[racket] the benefactor in THREAD-RESUME

From: Taylor R Campbell (campbell+racket at mumble.net)
Date: Sun Nov 7 21:38:02 EST 2010

   Date: Sun, 7 Nov 2010 19:01:40 -0700
   From: Matthew Flatt <mflatt at cs.utah.edu>

   Here's the only potential problem that I see offhand. Imagine that
   there are multiple `sync' steps in communicating with `t'. The relevant
   events for each `sync' must be protected using
   `with-thread-resume-evt', which means that the programmer who is making
   the current thread and `t' communicate must see all the relevant
   `sync's. The `sync's can't be hidden inside some other abstraction.

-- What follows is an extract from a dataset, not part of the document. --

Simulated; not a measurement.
{"title": "The residual resistivity of Ru2Al3 (Os2Al3 type) with a long-range order of 0.75", "composition, at.%": {"Al": 60.0, "Ru": 40.0}, "the perfect crystal": "Ru2Al3 (Os2Al3 type), I4/mmm (139)", "series": ["The residual resistivity of Ru2Al3 (Os2Al3 type) as it loses its order", "The residual resistivity of aluminides with a long-range order of about 0.75"], "method": "The Kubo–Greenwood formula, summed by our own script on the levels and velocities of plane-wave PAW DFT in VASP 6.6.1, in r²SCAN, PBEsol and LDA, all on structures that PBEsol relaxed at 400 eV on 2×2×2 k-points. Each method has one self-consistent run on each cell, on 8 other inequivalent k-points, at 400 eV, with a Gaussian smearing of 0.1 eV and the PBE PAW datasets Al and Ru. The runs have no spin, and no moments were tried. A periodic cell conducts perfectly by itself, so each one's conductivity, as a mean over directions, was summed with an added scattering rate η of 0.1 to 0.5 eV (a Lorentzian's half width), and fitted to 1/(ρ + aη) + cη. The result is the cells' mean ρ, and the extrapolation is our own. The atoms are at rest, so it leaves out phonons, as well as grain boundaries, surfaces, spin–orbit coupling and localisation beyond the cell.", "structures found by": "Three supercells of different shapes each had 120 Al and 80 Ru sites. In each, 12 random atoms of each element swapped places. The long-range order is 1 less the shares of each element's sites that hold the other, so that 0 is random. Each cell was shaken and relaxed on the learned potential PET-MAD, and PBEsol then relaxed its atoms and its cell. The disorder is frozen in, and wasn't annealed. We didn't calculate whether the crystal would hold so much, or would hold it in this form, so a real film may instead have other defects, clusters or a second phase.", "our tests": "We compared about 250 of our results with about 3 defects for each 100 sites, in PBEsol, with the dilute limit by another method and program, which they needn't match exactly. In hosts with ample carriers, 186 defects with no spin gave a median of 0.97 times that limit, with four fifths between 0.67 and 1.26 times, and all between 0.3 and 2.5. Another 26 weak scatterers, whose limit is under 5 µΩ·cm, gave 0.8 to 2.3 times, and seven with moments 0.9 to 1.5. In semimetals and other hosts with few carriers, 30 gave 0.2 to 3.4 times. That leaves out the cases that we call unresolved, and no larger amount was compared. The functionals share these errors, so their spread is no bound on them.", "lab check": "Its check against measurements still lacks three alloys of nickel. On the other 18 crystals, with 2 to 26% of vacancies or solutes, r²SCAN was off by a factor of 1.33 on average, where our limit for passing is 1.35. It gave 0.6 to 1.3 times the measured value, but 3.5 times for one nitride whose perfect crystal is unstable. It put in the right order all nine pairs that differ only in amount, and whose measured values differ by over 20%. None had interstitials or exchanged atoms, and none was of NiAl, TiN, Ru, Mo, Rh or Ir.", "doubts": ["Some of these results are doubtful; see the notes after them."], "results": {"r²SCAN": {"the residual resistivity, in µΩ·cm": 303, "the same from each cell alone, µΩ·cm": [338, 289, 281], "the same from η of 0.2 to 0.6 eV, µΩ·cm": 300, "the same for the perfect crystal, which should give zero, µΩ·cm": 1.3, "states at the Fermi level, per eV and atom": 0.4, "the perfect crystal's states there": 0.24, "energy over the perfect crystal, eV per atom": 0.195}, "PBEsol": {"the residual resistivity, in µΩ·cm": 285, "the same from each cell alone, µΩ·cm": [319, 271, 264], "the same from η of 0.2 to 0.6 eV, µΩ·cm": 283, "the same for the perfect crystal, which should give zero, µΩ·cm": 1.5, "states at the Fermi level, per eV and atom": 0.44, "the perfect crystal's states there": 0.26, "energy over the perfect crystal, eV per atom": 0.179}, "LDA": {"the residual resistivity, in µΩ·cm": 282, "the same from each cell alone, µΩ·cm": [316, 268, 261], "the same from η of 0.2 to 0.6 eV, µΩ·cm": 280, "the same for the perfect crystal, which should give zero, µΩ·cm": 1.5, "states at the Fermi level, per eV and atom": 0.44, "the perfect crystal's states there": 0.26, "energy over the perfect crystal, eV per atom": 0.182}}, "the methods' range, as % of their mean": 7, "each element's rough share of the states at the Fermi level within the atoms' spheres, in r²SCAN, %": {"Al": 5, "Ru": 95}, "the relaxed cells, in PBEsol": {"density, g/cm³": 6.84, "the perfect crystal's density, g/cm³": 6.97, "swelling over the perfect crystal with as many sites, % by volume (unsure by 0.5 points or more)": 2.0, "the largest principal strain of any cell against the perfect crystal, at equal volumes, % (unsure by up to 2 points)": 2.4, "rms move of the atoms from their sites, Å": 0.18, "shortest and typical distance from an atom of the first element to the nearest of the second, Å": {"Ru–Ru": [2.52, 2.76], "Ru–Al": [2.4, 2.49], "Al–Al": [2.55, 2.66]}}, "the first cell": {"vectors, Å": [[12.346, -6.132, 0.006], [-6.175, -12.269, 0.021], [0.004, 0.023, -14.502]], "atoms, Å": [["Al", 4.69, -16.81, -7.31], ["Al", 4.59, -16.91, -10.05], ["Al", 4.61, -17.02, -4.48], ["Al", 4.63, -16.85, -1.23], ["Al", -1.47, -13.71, -7.18], ["Al", -1.64, -13.76, -9.91], ["Al", -1.52, -13.75, -4.37], ["Al", 1.57, -13.92, -7.19], ["Al", 1.39, -13.7, -9.97], ["Al", 1.58, -13.85, -4.42], ["Al", 1.37, -13.59, -13.13], ["Al", 2.98, -15.27, -14.44], ["Al", 3.11, -15.34, -2.81], ["Al", 3.07, -15.29, -11.68], ["Al", 4.75, -13.94, -7.17], ["Al", 4.68, -13.8, -10.16], ["Al", 4.6, -13.77, -4.43], ["Al", 6.31, -15.21, -14.43], ["Al", 6.09, -15.29, -2.79], ["Al", 6.12, -15.42, -11.74], ["Al", 7.57, -13.89, -7.12], ["Al", 7.58, -13.85, -10.23], ["Al", 7.67, -13.81, -4.35], ["Al", -4.79, -10.59, -7.3], ["Al", -4.51, -10.78, -10.06], ["Al", -4.76, -10.68, -4.27], ["Al", -3.09, -12.28, 0.0], ["Al", -3.14, -12.28, -2.75], ["Al", -3.26, -12.12, -5.79], ["Al", -1.65, -10.42, -7.26], ["Al", -1.74, -10.71, -9.96], ["Al", -1.54, -10.64, -4.31], ["Al", -0.07, -12.08, -0.15], ["Al", 0.05, -12.24, -2.8], ["Al", -0.18, -12.04, -11.58], ["Al", 0.13, -12.09, -5.81], ["Al", 1.72, -10.6, -7.18], ["Al", 1.73, -10.77, -10.07], ["Al", 1.67, -10.63, -4.32], ["Al", 3.14, -12.2, -0.1], ["Al", 3.1, -12.3, -2.79], ["Al", 3.18, -12.17, -11.79], ["Al", 3.22, -12.36, -8.55], ["Al", 4.63, -10.7, -7.09], ["Al", 4.64, -10.74, -4.39], ["Al", 6.21, -12.26, -0.01], ["Al", 6.16, -12.27, -2.8], ["Al", 6.04, -12.14, -11.69], ["Al", 7.81, -10.88, -10.11], ["Al", 7.77, -10.72, -4.42], ["Al", -3.11, -9.17, -0.01], ["Al", -3.11, -9.16, -2.78], ["Al", -3.05, -9.2, -11.74], ["Al", -1.45, -7.75, -10.13], ["Al", -1.55, -7.69, -4.44], ["Al", 0.04, -9.14, -14.47], ["Al", 0.01, -9.15, -2.76], ["Al", 0.2, -9.1, -8.69], ["Al", 1.6, -7.48, -7.13], ["Al", 1.64, -7.56, -10.24], ["Al", 1.53, -7.64, -4.37], ["Al", 3.05, -9.17, -0.05], ["Al", 3.15, -9.13, -2.8], ["Al", 3.15, -9.17, -11.75], ["Al", 4.68, -7.64, -4.47], ["Al", 6.18, -9.24, -0.03], ["Al", 6.19, -9.2, -2.81], ["Al", 6.0, -9.27, -11.72], ["Al", 6.16, -9.46, -8.71], ["Al", 7.57, -7.7, -7.36], ["Al", 7.59, -7.58, -10.12], ["Al", 7.82, -7.75, -4.37], ["Al", 9.12, -9.25, -14.44], ["Al", 9.37, -9.1, -2.68], ["Al", 9.16, -9.15, -11.59], ["Al", 10.92, -7.76, -7.32], ["Al", 10.84, -7.61, -10.04], ["Al", 10.93, -7.73, -13.04], ["Al", 9.25, -12.25, -14.47], ["Al", -3.06, -6.13, -2.79], ["Al", -3.01, -6.13, -11.77], ["Al", -3.14, -6.38, -8.66], ["Al", -1.57, -4.57, -10.06], ["Al", -1.61, -4.55, -4.48], ["Al", 0.04, -6.1, -14.47], ["Al", -0.09, -6.13, -2.77], ["Al", 0.02, -6.07, -11.68], ["Al", 1.39, -4.65, -7.27], ["Al", 1.81, -4.56, -10.12], ["Al", 1.41, -4.61, -4.31], ["Al", 3.05, -6.13, -0.04], ["Al", 3.09, -6.15, -2.84], ["Al", 4.65, -4.89, -7.14], ["Al", 4.75, -4.7, -4.33], ["Al", 6.14, -6.13, -0.01], ["Al", 6.25, -6.21, -2.8], ["Al", 5.99, -6.04, -11.59], ["Al", 7.79, -4.56, -7.24], ["Al", 7.79, -4.59, -10.14], ["Al", 7.72, -4.57, -4.38], ["Al", 8.98, -6.16, -14.4], ["Al", 9.27, -6.22, -2.64], ["Al", 9.23, -6.15, -11.71], ["Al", 9.23, -6.27, -5.98], ["Al", 0.17, -3.2, -0.02], ["Al", -0.2, -2.97, -2.78], ["Al", 0.16, -3.12, -11.58], ["Al", 1.36, -1.6, -7.31], ["Al", 1.7, -1.47, -10.01], ["Al", 1.4, -1.63, -4.36], ["Al", 3.09, -3.06, -2.74], ["Al", 3.23, -2.87, -11.89], ["Al", 3.11, -3.21, -5.81], ["Al", 6.13, -3.16, -0.12], ["Al", 0.0, -15.31, -2.81], ["Al", 6.1, -3.05, -11.77], ["Al", 6.05, -3.26, -8.59], ["Al", -5.94, -12.23, -14.46], ["Al", 12.24, -6.23, -2.77], ["Al", -6.06, -12.21, -11.61], ["Ru", 4.6, -16.95, -13.09], ["Ru", -1.33, -13.68, -13.18], ["Ru", -1.53, -13.77, -1.58], ["Ru", 1.55, -13.8, -1.48], ["Ru", 3.1, -15.39, -5.7], ["Ru", 3.06, -15.23, -8.82], ["Ru", 4.59, -13.81, -12.99], ["Ru", 4.61, -13.85, -1.48], ["Ru", 6.13, -15.39, -5.64], ["Ru", 6.12, -15.35, -8.86], ["Ru", 7.69, -13.75, -12.9], ["Ru", 7.69, -13.8, -1.53], ["Ru", -4.61, -10.73, -13.01], ["Ru", -4.72, -10.73, -1.58], ["Ru", -2.93, -12.33, -11.48], ["Ru", -3.09, -12.24, -8.4], ["Ru", -1.56, -10.68, -13.13], ["Ru", -1.57, -10.71, -1.6], ["Ru", -0.02, -12.04, -8.55], ["Ru", 1.54, -10.78, -13.07], ["Ru", 1.58, -10.72, -1.58], ["Ru", 3.04, -12.27, -5.77], ["Ru", 4.35, -10.73, -10.11], ["Ru", 4.61, -10.71, -13.17], ["Ru", 4.65, -10.73, -1.6], ["Ru", 6.2, -12.27, -5.69], ["Ru", 6.21, -12.31, -8.71], ["Ru", 7.9, -10.84, -7.34], ["Ru", 7.7, -10.71, -12.92], ["Ru", 7.74, -10.73, -1.54], ["Ru", -3.13, -9.23, -5.65], ["Ru", -3.23, -9.05, -8.74], ["Ru", -1.42, -7.61, -7.35], ["Ru", -1.48, -7.66, -12.96], ["Ru", -1.56, -7.66, -1.48], ["Ru", 0.04, -9.4, -11.28], ["Ru", 0.02, -9.21, -5.7], ["Ru", 1.56, -7.64, -12.96], ["Ru", 1.54, -7.64, -1.55], ["Ru", 3.11, -9.14, -5.69], ["Ru", 2.98, -9.01, -8.63], ["Ru", 4.81, -7.75, -7.4], ["Ru", 4.77, -7.83, -10.05], ["Ru", 4.6, -7.63, -13.12], ["Ru", 4.66, -7.66, -1.55], ["Ru", 6.24, -9.22, -5.71], ["Ru", 7.58, -7.65, -12.86], ["Ru", 7.7, -7.7, -1.43], ["Ru", 9.27, -9.19, -5.92], ["Ru", 9.19, -9.12, -8.87], ["Ru", 10.58, -7.42, -4.26], ["Ru", 10.79, -7.57, -1.12], ["Ru", -3.12, -6.19, -5.65], ["Ru", -1.74, -4.77, -7.37], ["Ru", -1.53, -4.45, -12.92], ["Ru", -1.55, -4.58, -1.44], ["Ru", -0.05, -6.11, -5.71], ["Ru", 0.09, -6.1, -8.87], ["Ru", 1.64, -4.59, -12.97], ["Ru", 1.53, -4.59, -1.59], ["Ru", 3.35, -6.17, -11.48], ["Ru", 3.07, -6.06, -5.62], ["Ru", 3.21, -6.16, -8.75], ["Ru", 4.54, -4.25, -10.27], ["Ru", 4.6, -4.57, -13.14], ["Ru", 4.64, -4.62, -1.61], ["Ru", 6.32, -6.17, -5.68], ["Ru", 6.21, -5.93, -8.74], ["Ru", 7.7, -4.56, -12.95], ["Ru", 7.75, -4.59, -1.57], ["Ru", 9.26, -6.12, -8.71], ["Ru", -0.07, -3.1, -5.74], ["Ru", 0.06, -3.11, -8.87], ["Ru", 1.52, -1.52, -13.03], ["Ru", 1.5, -1.54, -1.54], ["Ru", 3.12, -3.03, -0.04], ["Ru", 3.13, -3.07, -8.37], ["Ru", 6.13, -3.08, -5.75], ["Ru", -6.03, -12.3, -5.78], ["Ru", -6.14, -12.25, -8.79]]}, "notes_on_the_results": {"doubts": ["Above about 300 µΩ·cm, localisation and the functionals' too small gaps matter, so the true value may be far higher."]}, "run_times": ["relaxations with the learned potential PET-MAD, and not DFT, 4 runs (200 atoms): 22 to 44 s each on 4 vCPUs (AMD EPYC, Intel Xeon).", "PBEsol relaxation, in VASP, 4 runs (200 atoms): 386 to 3,469 s each on 32 vCPUs (AMD EPYC, Intel Xeon).", "r²SCAN single point with optical matrix elements, in VASP, 6 runs (200 atoms): 910 to 2,932 s each on 32 vCPUs (AMD EPYC, Intel Xeon).", "PBEsol single point with optical matrix elements, in VASP, 6 runs (200 atoms): 976 to 1,696 s each on 32 vCPUs (AMD EPYC).", "LDA single point with optical matrix elements, in VASP, 6 runs (200 atoms): 733 to 2,664 s each on 32 vCPUs (AMD EPYC)."]}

If there are multiple rendezvous with thread t, shouldn't it be enough
to use WITH-THREAD-RESUMED?

(with-thread-resumed t
  (lambda ()
    (channel-send c x)
    ;; versus (sync (with-thread-resumed-evt t (channel-send-evt c x)))
    (something-that-synchronizes-without-exposing-an-evt)
    (case (channel-receive c*)
      ...)))

Or do I misunderstand the problem?

   FWIW, by "until the sync operation commits" I imagine you mean that if
   the thread that called `sync' is itself suspended, then the resumed
   thread might be suspended as well, even though the sync hasn't
   committed --- and that's still ok for the cases I can think of.

Yes.

A little more generally, I wonder whether there are any situations in
which a thread t suddenly decides that it must be a benefactor of
another thread u for the rest t's life, or whether there is always a
time beyond which t needn't care about u[*]. Also, I wonder whether
there is any danger -- a hard-to-understand resource leak, say -- to
t's being a benefactor longer than necessary.

[*] It may be that t needs u for the whole of t's life from start to
    end, but in that case, t could just run entirely inside a
    (with-thread-resumed u (lambda () ...)).  So I'm asking only about
    mid-life crises -- when t decides to be a benefactor in some
    library routine that it happens to call, for instance.